A small monster toy has a height of $20$ cm and a surface area of $300$ cm$^2$. A mathematically similar large monster toy has a height of $120$ cm. Calculate the surface area of the large monster toy.

Step 1: Calculate the linear scale factor ($k$).

• $k = 120 \div 20 = 6$

Step 2: Calculate the Area Scale Factor ($k^2$).

• $k^2 = 6^2 = 36$

Step 3: Multiply the small area by the Area Scale Factor.

• $\text{Large Area} = 300 \times 36 = 10{,}800$ cm$^2$

Worked Example: Finding Length from Volumes

Two mathematically similar cones have volumes of $20$ cm$^3$ and $540$ cm$^3$. The height of the larger cone is $15$ cm. Calculate the height of the smaller cone.

Step 1: Calculate the Volume Scale Factor ($k^3$).

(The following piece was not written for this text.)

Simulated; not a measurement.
{"formula": "CsLaP4O12", "space_group": "P2_1", "property": "the band gap in the modified Becke–Johnson potential, a semilocal stand-in for a hybrid", "method": {"name": "the mBJ potential, starting from the crystal as relaxed in r²SCAN", "program": "VASP 6.6.1", "in_general": "Tran and Blaha's potential (2009) is made for gaps. It is self-consistent on the ground state's structure and magnetic order, without spin–orbit coupling. In our tests against measured gaps, it erred by 0.2 eV without bias for 29 common s–p semiconductors, where r²SCAN was 0.55 too low. mBJ averaged 0.7 too low for wide-gap insulators, 0.4 for empty d shells and 1.3 for copper(I). Open d shells can be far off. VASP gives the potential and its levels, and our own scripts find the band edges."}, "structure": {"cell": {"a": 7.262, "b": 9.34, "c": 8.883, "beta": 99.41}, "sites": [["Cs", "2a", 0.173, 0.0025, 0.1777], ["La", "2a", 0.2968, 0.837, 0.6973], ["P", "2a", 0.1479, 0.4621, 0.5441], ["P", "2a", 0.1956, 0.41, 0.2278], ["P", "2a", 0.4158, 0.6111, 0.072], ["P", "2a", 0.4392, 0.2299, 0.6267], ["O", "2a", 0.0038, 0.8674, 0.8161], ["O", "2a", 0.0355, 0.8883, 0.4897], ["O", "2a", 0.1591, 0.5979, 0.6316], ["O", "2a", 0.2281, 0.4917, 0.3893], ["O", "2a", 0.2291, 0.5382, 0.1157], ["O", "2a", 0.2926, 0.3546, 0.6406], ["O", "2a", 0.3445, 0.2999, 0.2312], ["O", "2a", 0.3458, 0.0893, 0.5931], ["O", "2a", 0.3557, 0.6826, 0.924], ["O", "2a", 0.424, 0.783, 0.4676], ["O", "2a", 0.427, 0.0068, 0.9102], ["O", "2a", 0.4559, 0.7346, 0.1984]], "relaxed_in": "r²SCAN", "starting_structure": "a measured one from the Crystallography Open Database"}, "values": {"band_gap_in_mBJ_in_eV": null, "excess_of_the_least_direct_gap_over_the_band_gap_in_mBJ_in_eV": null}, "notes_on_the_results": {"notes": ["Band gap in mBJ, by VASP, on the structure that r²SCAN gave: not settled, since the electrons did not reach self-consistency. VASP's last run ended with a residual of 0.109 in the density, where under 0.02 is needed."]}, "run_times": {"this_calculation": ["VASP, mBJ ground state and band-edge search, with its SCF unconverged (36 atoms, 16 k-points): 44 min on 16 vCPUs (Intel Xeon)."]}}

• $k^3 = 540 \div 20 = 27$

Step 2: Find the linear scale factor ($k$) by cube rooting.

• $k = \sqrt[3]{27} = 3$

Step 3: Divide the larger height by $k$ to find the smaller height.

• $\text{Small Height} = 15 \div 3 = 5$ cm

Transitioning Dimensions (Higher Tier)

• You cannot convert directly between area and volume scale factors.
• You must always find the linear scale factor ($k$) first by square rooting the Area Scale Factor or cube rooting the Volume Scale Factor.
• For example, if the volumes of two similar solids are in the ratio $27:64$, their lengths are in the ratio $\sqrt[3]{27}:\sqrt[3]{64}$ which simplifies to $3:4$.
• Their surface areas would then be in the ratio $3^2:4^2$, giving $9:16$.

Negative Scale Factors (Higher Tier)

• A negative scale factor ($k < 0$) means the shape is inverted and rotated $180^\circ$ through a center of enlargement.
• Physical measurements like length, area, and volume cannot be negative.
• To find a missing length when $k$ is negative, multiply by the absolute value $|k|$.
• Because any number squared is positive, a negative linear scale factor still results in a positive Area Scale Factor ($k^2$).